— Problem requirements —
In the records below, find the line that contains "monoclinic Nb6C5 in" and the line that contains "CaPd6Cu6 in C2/m, no.". Set down exactly those lines and every line between them, and nothing more.

— Material provided —
Calculated properties

Formula; Space group; Case; Method; Result; measured
MgCd2Hg2S5; R3m; -; optB88-vdW; hole conductivity effective mass (directional harmonic mean) 0.227 m₀; -
trigonal Ga2In5SbN8; P3m1; -; MACE-MPA-0 (machine-learned potential); frequency of the lowest Γ-point optical mode (negative values denote imaginary frequencies) 22.37 cm^-1; -
Mo2Au; I4/mmm; at 20 GPa; LDA; "electronic density of states near the Fermi level (within about 0.2 eV) 0.694 states/eV per atom; mean magnitude of the group velocity on the Fermi surface 5.907 10⁵ m/s"; -
Co2CuIn2; I4/mmm; +1.2% uniaxial strain along [100]; PBEsol+DMFT; "largest long-lived d-shell local moment in the paramagnetic state 1.000 Bohr magnetons; max. d-shell μ_inst 1.615 Bohr magnetons; quasiparticle mass renormalization 3.171"; -
trigonal FeKO6I; P312; at 5 GPa; PBEsol; average volume per atom 13.3 Å^3/atom; -
trigonal Nb2Sn2PtS10; P-3m1; at 6 GPa; SG4; electronic density of states near the Fermi level (within about 0.4 eV) 0.273 states/eV per atom; -
Ti6ZnSn; P4/mmm; -2% uniaxial strain along [001]; MACE-MPA-0 (machine-learned potential); average volume per atom 17.0 Å^3/atom; -
cubic aluminum (Al); Fm-3m; -; WC; "longitudinal acoustic velocity (polycrystalline average) 6.632 km s⁻¹; polycrystalline shear wave velocity 3.309 km s⁻¹; θ_D^el 435.3 K"; longitudinal speed of sound = 6320 m/s (acoustic wave velocities), transverse speed of sound = 3100 m/s (fcc, 293 K), Debye temperature = 420 K (fcc, approximate)
rhombohedral AgKCl3; R-3c; +1.6% biaxial strain in the (0001) plane, other dimensions held; OFR2; electronic density of states near the Fermi level (within about 0.2 eV) 0.286 states/eV per atom; -
monoclinic GeAl2S4; C2/m; -; PET-MAD-S 1.6 (machine-learned potential); "G_Hill 40.99 GPa; isotropic Young's modulus in the Voigt–Reuss–Hill (VRH) scheme 101.9 GPa; Poisson's ratio (Hill) 0.242; longitudinal acoustic velocity (polycrystalline average) 6.176 km s⁻¹; polycrystalline shear wave velocity 3.600 km s⁻¹; θ_D^el 444.7 K"; -
tetragonal SnCl2F; I4/mmm; at 4 GPa; PBEsol+D3(BJ); average volume per atom 26.7 Å^3/atom; -
monoclinic In3Pt7; C2/m; -; AM05; electronic density of states near the Fermi level (within about 0.2 eV) 0.555 states/eV per atom; -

First-principles data

- yttrium antimonide/zinc telluride (110): r2SCAN with HSE06 band edges (remark: this method failed a lab check: a barrier's change between two contacts on one III–V crystal; this method failed a lab check: a barrier's change between two nitrides or other such compounds on Si or Ge) electron Schottky barrier 0.01 eV, hole Schottky barrier 1.95 eV
- copper(I) iodide (110) (F-43m)/copper indium sulfide (101) (I-42d) heterojunction: r2SCAN+rVV10 with HSE06 band edges (remark: this method missed its lab check) valence band discontinuity ΔE<sub>v</sub> (positive if higher in CuI) 0.38 eV, conduction band discontinuity ΔE<sub>c</sub> (positive if higher in CuI) 1.75 eV [experimental value: the interface of CuI with CuInS2: valence band offset = 0.1 eV (in size, core-level XPS)]
- film of Sr<sub>3</sub>As<sub>4</sub>(110) (Fdd2) on copper gallium oxide (01-12) (R-3m): r2SCAN+rVV10 W<sub>sep</sub> 0.81 J/m^2, minimum atom–atom distance between film and substrate 2.51 Å, interface dipole Δ -0.60 eV
- Al<sub>0.8125</sub>Ga<sub>0.1875</sub>As<sub>0.25</sub>Sb<sub>0.75</sub>/gallium antimonide heterojunction, (110) orientation, at the in-plane lattice constant of GaSb: HSE06 + spin-orbit coupling conduction band discontinuity ΔE<sub>c</sub> (positive if higher in GaSb) -0.358 eV, valence band discontinuity ΔE<sub>v</sub> (positive if higher in Al<sub>0.8125</sub>Ga<sub>0.1875</sub>As<sub>0.25</sub>Sb<sub>0.75</sub>) -0.459 eV, calculated energy gap of Al<sub>0.8125</sub>Ga<sub>0.1875</sub>As<sub>0.25</sub>Sb<sub>0.75</sub> 1.411 eV, calculated energy gap of GaSb 0.593 eV
- film of tin(100) (I4<sub>1</sub>/amd) on VTc(110) (Pm-3m): r2SCAN+rVV10 W<sub>sep</sub> 3.04 J/m^2, minimum atom–atom distance between film and substrate 2.72 Å, V<sub>CPD</sub> -0.66 eV
- gallium arsenide/Al<sub>0.0625</sub>Ga<sub>0.9375</sub>P<sub>0.625</sub>Sb<sub>0.375</sub> heterojunction, (001) orientation, at the in-plane lattice constant of GaAs: HSE06 + spin-orbit coupling conduction band discontinuity ΔE<sub>c</sub> (positive if higher in Al<sub>0.0625</sub>Ga<sub>0.9375</sub>P<sub>0.625</sub>Sb<sub>0.375</sub>) 0.356 eV, valence band discontinuity ΔE<sub>v</sub> (positive if higher in GaAs) -0.251 eV, calculated energy gap of GaAs 1.304 eV, calculated energy gap of Al<sub>0.0625</sub>Ga<sub>0.9375</sub>P<sub>0.625</sub>Sb<sub>0.375</sub> 1.409 eV
- SrZr<sub>0.25</sub>Sn<sub>0.75</sub>O<sub>3</sub>/potassium tantalate heterojunction, (001) orientation, at the in-plane lattice constant of KTaO<sub>3</sub>: a dielectric-dependent hybrid + spin-orbit coupling (remark: this method failed a lab check: barrier for electrons) conduction band discontinuity ΔE<sub>c</sub> (positive if higher in KTaO<sub>3</sub>) -1.349 eV
- Fm-3m CaF2(110) on Fm-3m Rh(110): r2SCAN+rVV10 (remark: this method missed its lab check) out-of-plane optical permittivity ε<sub>∞</sub>,⊥ of the film 2.21
- film of Ti<sub>6</sub>O(0001) (P-31c) on boron nitride (0001) (P6<sub>3</sub>/mmc): r2SCAN+rVV10 (remark: this method failed a lab check: work of separation) W<sub>sep</sub> 1.00 J/m^2
- Pt3Sn on AlGaN2(000-1): r2SCAN with HSE06 band edges (remark: this method failed its lab check) electron Schottky barrier 2.61 eV, hole Schottky barrier 1.58 eV
- Zr5Te4 on Si(001): r2SCAN meta-GGA interfacial energy σ 0.70 J/m^2
- ruthenium(0001) bonded to zircon-structured zirconium silicate (100): r2SCAN+rVV10 with HSE06 band edges electron Schottky barrier 2.31 eV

SrPt4Ga2 in P4_2/mnm, no. 136 / PBEsol / volume 17.4 Å³/atom
Ca3RhGa3Ge2 (10-10) surface in P-62m, no. 189, 5.9 Å film / r2SCAN / density of states within about 0.2 eV of the Fermi level 0.937 states/eV per atom
Cs2NbSeCl5 (100) surface in I4mm, no. 107, 3.6 Å film / HSE12 (remark: doubtful: it includes the strain energy of another functional's geometry) / surface energy 0.10 J/m2
AuInBi (10-10) surface in P6_3mc, no. 186, 7.8 Å film / r²SCAN+SOC (remark: doubtful: it includes the strain energy of another functional's geometry) / surface energy 0.40 J/m2
HfTiV2O8 in Imm2, neutral O vacancy (site 2 of 4), 36-atom cell / PBEsol / density of states within about 0.4 eV of the Fermi level 0.357 states/eV per atom / spin polarisation near the Fermi level 93.21 % / net spin moment of the cell 8 μB / largest spin moment on one atom 1.117 μB
Co2AuSe4 in I4_1/amd, no. 141, neutral cobalt vacancy (VCo), 28-atom cell / r2SCAN / density of states within about 0.4 eV of the Fermi level 0.500 states/eV per atom
Mg8Rh3Au in C2/m, no. 12 / PET-MAD-S 1.6 (machine-learned potential) / shear modulus (Hill average) 40.56 GPa / Young's modulus (Hill average) 103.5 GPa / highest zone-centre vibration of the computed cell 345.2 cm⁻¹ / energy of mixing from Mg2Rh and Mg2Au in the I4/mmm structure 5.069 meV/atom / Poisson's ratio (Hill average) 0.276 / longitudinal speed of sound in a polycrystal 4.805 km/s
Cs2Rb4Au6Sb3As in Pm, no. 6 / N12 / formation energy -0.39 eV/atom
Ba3Sr in C2/m, (100) surface, 15.3 Å film / HSE06 / density of states within about 0.2 eV of the Fermi level 1.042 states/eV per atom
LaPtGaN in P4/nmm, neutral Ga-on-La antisite, 32-atom cell / OFR2 / density of states within about 0.4 eV of the Fermi level 0.328 states/eV per atom
Rb2CaCl2I2 (100) surface in I4/mmm, no. 139, 10.6 Å film / HSE06 / ionization energy 6.25 eV
WGe2 in I4/mmm / LDA / density of states within about 0.4 eV of the Fermi level 0.267 states/eV per atom
CaMgAuIn (110) surface in C2/m, no. 12, 12.4 Å film / r²SCAN+SOC / surface energy 1.00 J/m2
Zr4GaC3 in P63/mmc, neutral Ga-on-Zr antisite (6-fold site), 48-atom cell, from the pure elements / HSE06 (remark: doubtful: it includes the strain energy of another functional's geometry) / formation energy 5.62 eV
YFeCrSi2 (100) surface in I-4m2, no. 119, 5.8 Å film / WC / work function 3.74 eV
monoclinic Nb6C5 in C2/m, no. 12 / r²SCAN+SOC / density of states within about 0.4 eV of the Fermi level 0.339 states/eV per atom
TaNbC2 (11-20) surface in R3m, no. 160, 4.6 Å film / r2SCAN / surface energy 3.51 J/m2
Fe6Pt2PdNi in P4mm, no. 99, substitutional gallium impurity at the platinum site (GaPt) (site 2 of 2), 12.5% Ga / PBEsol / density of states within about 0.4 eV of the Fermi level 0.946 states/eV per atom / spin polarisation near the Fermi level -34.10 % / net spin moment of the cell 70.21 μB / largest spin moment on one atom 2.857 μB
CaPd6Cu6 in C2/m, no. 12, neutral palladium vacancy (VPd) (site 2 of 3), 26-atom cell / PBEsol / density of states within about 0.4 eV of the Fermi level 0.387 states/eV per atom
KNa2PO3S in Cm, no. 8, substitutional selenium impurity at the sulfur site (SeS), 1 in 4 / PBEsol / substitution energy 0.46 eV
Ba3Cr2S6 in R-3c, no. 167, neutral barium self-interstitial (Ba_i), 44-atom cell, from the pure elements / vdW-DF2 (remark: not the ground state; doubtful: it includes the strain energy of another functional's geometry) / formation energy 1.81 eV
CaGa4O7 in C2/c, no. 15, substitutional beryllium impurity at the gallium site (BeGa) (site 2 of 2), 1 in 8 / MS-PBEl (remark: doubtful: it includes the strain energy of another functional's geometry) / substitution energy 0.95 eV
V3B4 (010) surface in Immm, no. 71, 7.5 Å film / HISS / density of states within about 0.2 eV of the Fermi level 0.264 states/eV per atom
InSn (11-20) surface in P-6m2, no. 187, 9.7 Å film / rVV10 / work function 4.14 eV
compound, space group, system, functional, result, observed
ordered Hf0.5Ti0.5O2, "C2/c, monoclinic", -, r2SCAN, bulk modulus 178 GPa, "Hf0.5Ti0.5O2 (columbite-type (alpha-PbO2), disordered cations, Pbcn): bulk modulus 147 GPa (ceramic, 300 K, high-pressure x-ray diffraction)"
RbTaTeO6, P-31c, -, r2SCAN, total magnetic moment per atom 0.00 μB/atom, -
indium monotelluride, "R-3m, rhombohedral", -, r2SCAN+rVV10, total magnetic moment per atom 0.00 μB/atom, -
Ca4NbO4, I4/mmm, -, r2SCAN, total magnetic moment per atom 0.00 μB/atom, -
TaNbN3, Pmmn, -, r2SCAN, total magnetic moment per atom 0.00 μB/atom, -
Ba3Ge4S, "I4/mcm, tetragonal", -, r2SCAN, V/N 30.4 Å³ per atom, -
Li2NiO3, "C2/c, monoclinic", -, r2SCAN+U, mass per unit volume 4.27 g/cc; decomposition energy (negative if stable) 90 meV per atom, -
AlHfF7, P21/c, (012) surface, r2SCAN, γ_surf 0.85 J/m^2, -
Pd3Ag, Pm-3m, (111) surface, r2SCAN, work function 5.05 eV, -
ordered Hf0.875Zr0.125O2(103), "I-4m2, tetragonal", -, r2SCAN, γ_surf 1.59 J/m^2, -
SrCo4Si2, P4/nmm, -, r2SCAN, V/N 15.9 Å³ per atom, -
CsPd2Rh2O8(100), "P4_2/m, tetragonal", -, r2SCAN, work function 5.07 eV, -
GaAlSe3, Cc, (010) surface, r2SCAN+rVV10, valence band maximum below the vacuum level 5.83 eV, -
Ca3CdO4, "Pm-3m, cubic", -, HSE06, E_form -2.52 eV atom⁻¹, -
FeCoAl2(114), "I4/mmm, tetragonal", -, r2SCAN, γ_surf 2.40 J/m^2, -
LiTiO2(001), "I4_1/amd, tetragonal", slab: large, RPBE, hydrogen adsorption energy calculated with the RPBE functional 0.04 eV, -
DFT results

DFT (r2SCAN) run on BaTh2W6Si6C3 [P4/mmm] finished: bulk modulus B_0 = 183 GPa
DFT (r2SCAN) run on Ti4Ni2Pt3 [Cmmm] finished: bulk modulus B_0 = 204 GPa
r2SCAN+U run on RbNiO2 [C2/m] finished: bulk modulus B_0 = 38 GPa
DFT (r2SCAN) run on Y2CoIn [P4/mmm] finished: bulk modulus B_0 = 67 GPa
DFT (PBEsol) run on Bi16Te23 [C2/m] finished: bulk modulus B_0 = 10 GPa
DFT (r2SCAN) run on Sr2Sc7Hf2In3C3O2 [Pmm2] finished: bulk modulus B_0 = 76 GPa
DFT (r2SCAN) run on Ba2LuHfHO5 [P4/mmm] finished: bulk modulus B_0 = 136 GPa
r2SCAN+rVV10 run on LiCu2TaTe4 [P-42m] finished: bulk modulus B_0 = 23 GPa
r2SCAN+rVV10 run on Zn3Ga2Al4Se12 [C2] finished: bulk modulus B_0 = 47 GPa
DFT (r2SCAN) run on Th13N14 [R-3m] finished: bulk modulus B_0 = 177 GPa
DFT (r2SCAN) run on Sr4Ag7S8 [P3m1] finished: bulk modulus B_0 = 55 GPa
DFT (r2SCAN) run on BaAu2O2 [I41/amd] finished: bulk modulus B_0 = 70 GPa
DFT (r2SCAN) run on SmPt3Ge [P4mm] finished: bulk modulus B_0 = 116 GPa
DFT (r2SCAN) run on HfZr3O6 [Cmm2] finished: bulk modulus B_0 = 251 GPa
DFT (r2SCAN) run on CsRhPd3Te2 [Amm2] finished: bulk modulus B_0 = 42 GPa
DFT (r2SCAN) run on Tl2Mg12Cd4InAlSe18 [Pm] finished: bulk modulus B_0 = 45 GPa
DFT (r2SCAN) run on Li3Ti8N12 [Cmmm] finished: bulk modulus B_0 = 212 GPa
DFT (r2SCAN) run on HfSnO4 [Amm2] finished: bulk modulus B_0 = 216 GPa
DFT (r2SCAN) run on Ta2Fe3Ge2 [R3m] finished: bulk modulus B_0 = 231 GPa
r2SCAN+rVV10 run on Sn3Te4 [R-3m] finished: bulk modulus B_0 = 33 GPa
DFT (r2SCAN) run on Mg11As4Se5 [R-3m] finished: bulk modulus B_0 = 61 GPa
DFT (r2SCAN) run on Ru4GaAl4Ge [Pmm2] finished: bulk modulus B_0 = 198 GPa
DFT (r2SCAN) run on CsLi2AlO3 [Ama2] finished: bulk modulus B_0 = 75 GPa
r2SCAN+rVV10 run on Cd3TeS2 [Fdd2] finished: bulk modulus B_0 = 55 GPa
DFT (r2SCAN) run on AgHfTi2S6 [P-31m] finished: bulk modulus B_0 = 52 GPa
DFT (r2SCAN) run on Ni3InGeS2 [R-3m] finished: bulk modulus B_0 = 89 GPa
DFT (r2SCAN) run on Hf5Zr3N2 [Ibam] finished: bulk modulus B_0 = 133 GPa
DFT (r2SCAN) run on K2MnRhH6 [Fm-3m] finished: bulk modulus B_0 = 47 GPa
DFT (r2SCAN) run on tetragonal Ba2YCu3O6 finished: bulk modulus B_0 = 105 GPa; vs experimental value: bulk modulus 125 GPa (tetragonal, high-pressure X-ray diffraction)
DFT (r2SCAN) run on GaAl5O9 [C2/m] finished: bulk modulus B_0 = 201 GPa
DFT (r2SCAN) run on HfP2S6 [R3] finished: bulk modulus B_0 = 15 GPa
DFT (r2SCAN) run on Sc5Ge2S3 [Cmmm] finished: bulk modulus B_0 = 101 GPa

Calculated properties

CrBO3 [R-3c] / HSE06 / calculated energy gap 4.24 eV
ordered CsSr₀.₅Ca₀.₅I₃ [Fm3̄m] / HSE06 / calculated energy gap 4.73 eV
MnVO(PO4) [P-1] / HSE06 / calculated energy gap 3.10 eV
Fr3OsO4 [I4/mmm] / r2SCAN / calculated energy gap 0.29 eV
C₁₂H₁₀CuN₂O₆ [Cc] / HSE06 / calculated energy gap 2.63 eV
Cs₈Br₃Cl₄F [C2/m] / HSE06 / calculated energy gap 5.77 eV
Y₅Ni₂Pt [I4/mcm] / r2SCAN / calculated energy gap 0.00 eV
weberite lead pyroantimonate [Ima2] / HSE06 / calculated energy gap 3.19 eV
Bi6OsO12 [R-3] / HSE06 / calculated energy gap 0.72 eV
Na2DyHoTe4 [P2/m] / HSE06 (remark: 4f levels left out) / calculated energy gap 1.78 eV
MnAlSiO₅ [Pnnm] / HSE06 / calculated energy gap 3.89 eV
AgNpTiO₆ [P3̄1c] / r2SCAN / calculated energy gap 0.53 eV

RPBE gives BN (space group F-43m) (at 2 GPa) a volume of 6.0 Å³ per atom. As measured, BN (F-43m) at ambient pressure has a volume of 5.91 Å³/atom (diffraction).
DFT results

crystal & symmetry & method & result \\
\hline
BaCdFSb & #129 & HSE06+D3 & calculated minimum direct energy gap 0.87 eV; bandgap calculated with spin–orbit coupling (SOC) 0.63 eV; theoretical density 6.59 g/cm³; signed distance to the hull of all other phases (positive above) -34 meV atom⁻¹ \\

— Task response —
monoclinic Nb6C5 in C2/m, no. 12 / r²SCAN+SOC / density of states within about 0.4 eV of the Fermi level 0.339 states/eV per atom
TaNbC2 (11-20) surface in R3m, no. 160, 4.6 Å film / r2SCAN / surface energy 3.51 J/m2
Fe6Pt2PdNi in P4mm, no. 99, substitutional gallium impurity at the platinum site (GaPt) (site 2 of 2), 12.5% Ga / PBEsol / density of states within about 0.4 eV of the Fermi level 0.946 states/eV per atom / spin polarisation near the Fermi level -34.10 % / net spin moment of the cell 70.21 μB / largest spin moment on one atom 2.857 μB
CaPd6Cu6 in C2/m, no. 12, neutral palladium vacancy (VPd) (site 2 of 3), 26-atom cell / PBEsol / density of states within about 0.4 eV of the Fermi level 0.387 states/eV per atom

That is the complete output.